- _What this task involves_: Go through the listing below and output it word for word.
(Raw data Opens)
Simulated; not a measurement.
{"formula": "La6RuI10", "space_group": "P-1", "property": "Bader charges", "method": {"name": "r²SCAN+rVV10, with Bader's analysis of the density", "program": "our DFT code", "known_error": "In our tests on over 100 crystals, our DFT code's and VASP's mean charges of an element differed by 0.01 e in the median, and by about 0.3 e at most, in perchlorates, where our DFT code's match a calculation with all the electrons."}, "notes": ["Sites are numbered by element in the order of the structure's list, and are given only where an element's atoms differ by 0.05 e or more.", "A Bader charge is not an oxidation state: in a salt it's usually smaller, and in an alloy it also counts how the atoms share the space.", "Our own script averages the atoms' charges, and gives any maximum of the density on a bond between two like atoms of a non-metal or metalloid to those atoms.", "The values leave out spin–orbit coupling."], "caution": "The crystal's structure or ground state is in some doubt; see the notes after the results.", "structure": {"cell": {"a": 8.054, "b": 9.826, "c": 10.128, "alpha": 108.76, "beta": 106.29, "gamma": 97.31}, "sites": [["La", "2i", 0.0238, 0.9016, 0.6961], ["La", "2i", 0.1092, 0.7701, 0.0365], ["La", "2i", 0.3739, 0.1875, 0.1404], ["Ru", "1a", 0, 0, 0], ["I", "2i", 0.0896, 0.8162, 0.3673], ["I", "2i", 0.1913, 0.6282, 0.7254], ["I", "2i", 0.2717, 0.4712, 0.0863], ["I", "2i", 0.3799, 0.2787, 0.4723], ["I", "2i", 0.452, 0.0897, 0.8161]], "relaxed_in": "r²SCAN+rVV10", "starting_structure": "a guess, made by putting other elements into another crystal's structure, and relaxing or resizing it with learned potentials"}, "values": {"mean_charges_e": {"La": 1.55, "Ru": -2.41, "I": -0.69}, "charges_of_unlike_sites_e": {"La1": 1.63, "La2": 1.39, "La3": 1.63, "I1": -0.69, "I2": -0.68, "I3": -0.69, "I4": -0.66, "I5": -0.72}, "mean_basin_volumes_Å3": {"La": 24.8, "Ru": 37.1, "I": 51.3}}, "ground_state": {"method": "r²SCAN+rVV10", "program": "our DFT code", "energy_above_hull_meV_per_atom": 12, "magnetic_order": "none"}, "notes_on_the_results": {"notes": ["The remaining notes are on the crystal's structure and ground state.", "In r²SCAN+rVV10, a gap as narrow as this crystal's is often half the real one, or less."]}, "run_times": {"this_property": ["Our DFT code, r²SCAN+rVV10 single point with Bader charges (17 atoms, 80 k-points): 2.9 min on 16 vCPUs (Intel Xeon)."]}}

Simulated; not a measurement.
{"formula": "Li(XeF2)3(AsF6)", "space_group": "P2_1", "property": "Bader charges", "method": {"name": "r²SCAN+rVV10, with Bader's analysis of the density", "program": "our DFT code", "known_error": "In our tests on over 100 crystals, our DFT code's and VASP's mean charges of an element differed by 0.01 e in the median, and by about 0.3 e at most, in perchlorates, where our DFT code's match a calculation with all the electrons."}, "notes": ["Sites are numbered by element in the order of the structure's list, and are given only where an element's atoms differ by 0.05 e or more.", "A Bader charge is not an oxidation state: in a salt it's usually smaller, and in an alloy it also counts how the atoms share the space.", "Our own script averages the atoms' charges, and gives any maximum of the density on a bond between two like atoms of a non-metal or metalloid to those atoms.", "The values leave out spin–orbit coupling.", "The remaining notes are on the crystal's structure and ground state.", "The gap of a halide in r²SCAN+rVV10 is typically 25 to 35% too narrow, by our tests.", "With spin–orbit coupling a gap in r²SCAN+rVV10 is usually too narrow, so it needn't be nearer the real one than the gap without."], "values": {"mean_charges_e": {"Li": 0.92, "As": 3.26, "Xe": 1.28, "F": -0.67}, "charges_of_unlike_sites_e": {"F1": -0.7, "F2": -0.63, "F3": -0.65, "F4": -0.64, "F5": -0.7, "F6": -0.63, "F7": -0.74, "F8": -0.7, "F9": -0.69, "F10": -0.59, "F11": -0.64, "F12": -0.7}, "mean_basin_volumes_Å3": {"Li": 2.7, "As": 5.0, "Xe": 32.5, "F": 15.6}}, "structure": {"cell": {"a": 6.75, "b": 12.984, "c": 6.723, "beta": 94.02}, "sites": [["Li", "2a", 0.1826, 0.0042, 0.2771], ["As", "2a", 0.299, 0.7413, 0.1916], ["Xe", "2a", 0.189, 0.0116, 0.777], ["Xe", "2a", 0.2229, 0.2713, 0.3067], ["Xe", "2a", 0.315, 0.5114, 0.7247], ["F", "2a", 0.0419, 0.7426, 0.1896], ["F", "2a", 0.0717, 0.4733, 0.8653], ["F", "2a", 0.0767, 0.1377, 0.3633], ["F", "2a", 0.0932, 0.9437, 0.5174], ["F", "2a", 0.2825, 0.7427, 0.9323], ["F", "2a", 0.2777, 0.0755, 0.0407], ["F", "2a", 0.2984, 0.8781, 0.1855], ["F", "2a", 0.302, 0.6079, 0.1932], ["F", "2a", 0.3163, 0.7455, 0.4499], ["F", "2a", 0.3617, 0.4027, 0.2582], ["F", "2a", 0.4384, 0.047, 0.414], ["F", "2a", 0.4433, 0.2454, 0.8068]], "relaxed_in": "r²SCAN+rVV10", "starting_structure": "a measured one from the Crystallography Open Database"}, "ground_state": {"method": "r²SCAN+rVV10", "program": "our DFT code", "energy_above_hull_meV_per_atom": 12, "magnetic_order": "none"}, "notes_on_the_results": {"notes": ["The remaining notes are on the crystal's structure and ground state.", "Its volume ends 6% smaller than in the measured structure from which it began. The calculation leaves out thermal and zero-point expansion."]}, "run_times": {"this_property": ["Our DFT code, r²SCAN+rVV10 single point with Bader charges (34 atoms, 64 k-points): 52 s on 16 vCPUs (AMD EPYC)."]}}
(Raw data Closes)
- _Result of the task_:
Simulated; not a measurement.
{"formula": "La6RuI10", "space_group": "P-1", "property": "Bader charges", "method": {"name": "r²SCAN+rVV10, with Bader's analysis of the density", "program": "our DFT code", "known_error": "In our tests on over 100 crystals, our DFT code's and VASP's mean charges of an element differed by 0.01 e in the median, and by about 0.3 e at most, in perchlorates, where our DFT code's match a calculation with all the electrons."}, "notes": ["Sites are numbered by element in the order of the structure's list, and are given only where an element's atoms differ by 0.05 e or more.", "A Bader charge is not an oxidation state: in a salt it's usually smaller, and in an alloy it also counts how the atoms share the space.", "Our own script averages the atoms' charges, and gives any maximum of the density on a bond between two like atoms of a non-metal or metalloid to those atoms.", "The values leave out spin–orbit coupling."], "caution": "The crystal's structure or ground state is in some doubt; see the notes after the results.", "structure": {"cell": {"a": 8.054, "b": 9.826, "c": 10.128, "alpha": 108.76, "beta": 106.29, "gamma": 97.31}, "sites": [["La", "2i", 0.0238, 0.9016, 0.6961], ["La", "2i", 0.1092, 0.7701, 0.0365], ["La", "2i", 0.3739, 0.1875, 0.1404], ["Ru", "1a", 0, 0, 0], ["I", "2i", 0.0896, 0.8162, 0.3673], ["I", "2i", 0.1913, 0.6282, 0.7254], ["I", "2i", 0.2717, 0.4712, 0.0863], ["I", "2i", 0.3799, 0.2787, 0.4723], ["I", "2i", 0.452, 0.0897, 0.8161]], "relaxed_in": "r²SCAN+rVV10", "starting_structure": "a guess, made by putting other elements into another crystal's structure, and relaxing or resizing it with learned potentials"}, "values": {"mean_charges_e": {"La": 1.55, "Ru": -2.41, "I": -0.69}, "charges_of_unlike_sites_e": {"La1": 1.63, "La2": 1.39, "La3": 1.63, "I1": -0.69, "I2": -0.68, "I3": -0.69, "I4": -0.66, "I5": -0.72}, "mean_basin_volumes_Å3": {"La": 24.8, "Ru": 37.1, "I": 51.3}}, "ground_state": {"method": "r²SCAN+rVV10", "program": "our DFT code", "energy_above_hull_meV_per_atom": 12, "magnetic_order": "none"}, "notes_on_the_results": {"notes": ["The remaining notes are on the crystal's structure and ground state.", "In r²SCAN+rVV10, a gap as narrow as this crystal's is often half the real one, or less."]}, "run_times": {"this_property": ["Our DFT code, r²SCAN+rVV10 single point with Bader charges (17 atoms, 80 k-points): 2.9 min on 16 vCPUs (Intel Xeon)."]}}

Simulated; not a measurement.
{"formula": "Li(XeF2)3(AsF6)", "space_group": "P2_1", "property": "Bader charges", "method": {"name": "r²SCAN+rVV10, with Bader's analysis of the density", "program": "our DFT code", "known_error": "In our tests on over 100 crystals, our DFT code's and VASP's mean charges of an element differed by 0.01 e in the median, and by about 0.3 e at most, in perchlorates, where our DFT code's match a calculation with all the electrons."}, "notes": ["Sites are numbered by element in the order of the structure's list, and are given only where an element's atoms differ by 0.05 e or more.", "A Bader charge is not an oxidation state: in a salt it's usually smaller, and in an alloy it also counts how the atoms share the space.", "Our own script averages the atoms' charges, and gives any maximum of the density on a bond between two like atoms of a non-metal or metalloid to those atoms.", "The values leave out spin–orbit coupling.", "The remaining notes are on the crystal's structure and ground state.", "The gap of a halide in r²SCAN+rVV10 is typically 25 to 35% too narrow, by our tests.", "With spin–orbit coupling a gap in r²SCAN+rVV10 is usually too narrow, so it needn't be nearer the real one than the gap without."], "values": {"mean_charges_e": {"Li": 0.92, "As": 3.26, "Xe": 1.28, "F": -0.67}, "charges_of_unlike_sites_e": {"F1": -0.7, "F2": -0.63, "F3": -0.65, "F4": -0.64, "F5": -0.7, "F6": -0.63, "F7": -0.74, "F8": -0.7, "F9": -0.69, "F10": -0.59, "F11": -0.64, "F12": -0.7}, "mean_basin_volumes_Å3": {"Li": 2.7, "As": 5.0, "Xe": 32.5, "F": 15.6}}, "structure": {"cell": {"a": 6.75, "b": 12.984, "c": 6.723, "beta": 94.02}, "sites": [["Li", "2a", 0.1826, 0.0042, 0.2771], ["As", "2a", 0.299, 0.7413, 0.1916], ["Xe", "2a", 0.189, 0.0116, 0.777], ["Xe", "2a", 0.2229, 0.2713, 0.3067], ["Xe", "2a", 0.315, 0.5114, 0.7247], ["F", "2a", 0.0419, 0.7426, 0.1896], ["F", "2a", 0.0717, 0.4733, 0.8653], ["F", "2a", 0.0767, 0.1377, 0.3633], ["F", "2a", 0.0932, 0.9437, 0.5174], ["F", "2a", 0.2825, 0.7427, 0.9323], ["F", "2a", 0.2777, 0.0755, 0.0407], ["F", "2a", 0.2984, 0.8781, 0.1855], ["F", "2a", 0.302, 0.6079, 0.1932], ["F", "2a", 0.3163, 0.7455, 0.4499], ["F", "2a", 0.3617, 0.4027, 0.2582], ["F", "2a", 0.4384, 0.047, 0.414], ["F", "2a", 0.4433, 0.2454, 0.8068]], "relaxed_in": "r²SCAN+rVV10", "starting_structure": "a measured one from the Crystallography Open Database"}, "ground_state": {"method": "r²SCAN+rVV10", "program": "our DFT code", "energy_above_hull_meV_per_atom": 12, "magnetic_order": "none"}, "notes_on_the_results": {"notes": ["The remaining notes are on the crystal's structure and ground state.", "Its volume ends 6% smaller than in the measured structure from which it began. The calculation leaves out thermal and zero-point expansion."]}, "run_times": {"this_property": ["Our DFT code, r²SCAN+rVV10 single point with Bader charges (34 atoms, 64 k-points): 52 s on 16 vCPUs (AMD EPYC)."]}}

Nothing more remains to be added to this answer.